* _TASK DESCRIPTION_:
Answer these questions using the travel account of the Italian Lakes.
1. Which former resident of Vevey is named alongside the friend Martine?
2. How much did it cost to take Modestine through the tunnel on the train?
3. At which place on the lake was the campsite that had been remembered from 2005?

* _EXCERPTED PASSAGE_:
BEGIN
Italian Lakes

Friday 10th April 2015, Lake Maggiori, Italy, Continued.
We drove up through Pontarlier and on into Switzerland. Mid-afternoon we drove through the centre of Lausanne and along beside Lac Leman through Vevey and Montrose. All are smart, fashionable towns and we could easily have spent time exploring them. However, as we never have any Swiss money as we pass through, we can never stop to park, so we pressed on, thinking of our friend Martine who hails from Vevey but has now lived in England for most of her life. Also a former resident of Vevey was Charlie Chaplin who chose to make his home there. A wise choice. It’s smart, clean and altogether a lovely town just a bus ride along the lake from Lausanne.

Our route beside Lac Leman

Centre of Montrose, Lac Leman

Nearing Sion, Switzerland

That evening we decided to camp somewhere we’ve used before, right on the linguistic border between French and German Switzerland. Temperatures dropped overnight to minus four as we piled on all our blankets inside Modestine. Around us, hemming us in on all sides, the jagged mountain peaks were coated in a thick crust of snow. Modestine had been objecting for several days to the thought of having to carry us up and over the Simplon Pass. She’s already done it at least twice so we devised a cunning plan to take her into Brig and load her on to a navette that would carry her in a tunnel right through the Alps.

Station at Brig

Modestine’s train arrives, Brig

It was a perfect plan and surprisingly cheap at 22 Swiss francs! We sat back in Modestine while she and around 20 other vehicles disappeared into a dark tunnel beneath millions of tons of mountain. Thirty minutes later we emerged on the south side of the Alps into brilliant sunshine.

Time to load Modestine onto the train, Brig

About to enter the tunnel, Brig

Arriving in Italy

Within seconds we were off the train and driving steeply downhill for ages, winding down through Italy , overtaken constantly by fast and impatient Italian drivers. By lunch time we’d reached Lake Maggiori and found the campsite at Baveno which is as pleasant on this visit as we’d remembered it from 2005. Right beside the lake, bathed by the warm sunshine, there are trees heavy with oranges and lemons while every corner of the local gardens have bright shrubs of camellias and magnolia blossoms untouched by the frost that invariably damages them back home.
END
* _PROVIDED INFORMATION_:
BEGIN
Computed values

Formula	Symmetry	System	Method	Remark	Result	measured
H6HfK2	P-62m, #189	-	r²SCAN	-	computed widest band gap in the vicinity of the Fermi level 4.236 eV; computed gap between the highest occupied and lowest unoccupied levels 4.236 eV	-
Al2As5BGa2	R3m, #160	-	HSE	-	computed widest band gap in the vicinity of the Fermi level 0.893 eV; computed gap between the highest occupied and lowest unoccupied levels 0.893 eV	-
Cd3Se2Te4Zn3	P3m1, #156	Hg atom occupying a Cd lattice site (HgCd) (site 1 of 3), 1 in every 12 substituted	HSE	-	computed widest band gap in the vicinity of the Fermi level 1.061 eV; computed gap between the highest occupied and lowest unoccupied levels 1.061 eV	-
monoclinic tungsten(VI) oxide	P2_1/c, #14	-	r²SCAN	-	computed widest band gap in the vicinity of the Fermi level 1.823 eV; computed gap between the highest occupied and lowest unoccupied levels 1.823 eV	band gap 2.8 eV (n-type)
Ga2Al3As4Sb	Imm2	neutral H interstitial, 30-atom cell	HSE	-	computed widest band gap in the vicinity of the Fermi level 1.333 eV; computed gap between the highest occupied and lowest unoccupied levels 0.000 eV	-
END
* _ANSWER SPACE_:
1. The former resident named is Charlie Chaplin.
2. It cost 22 Swiss francs.
3. The campsite was at Baveno.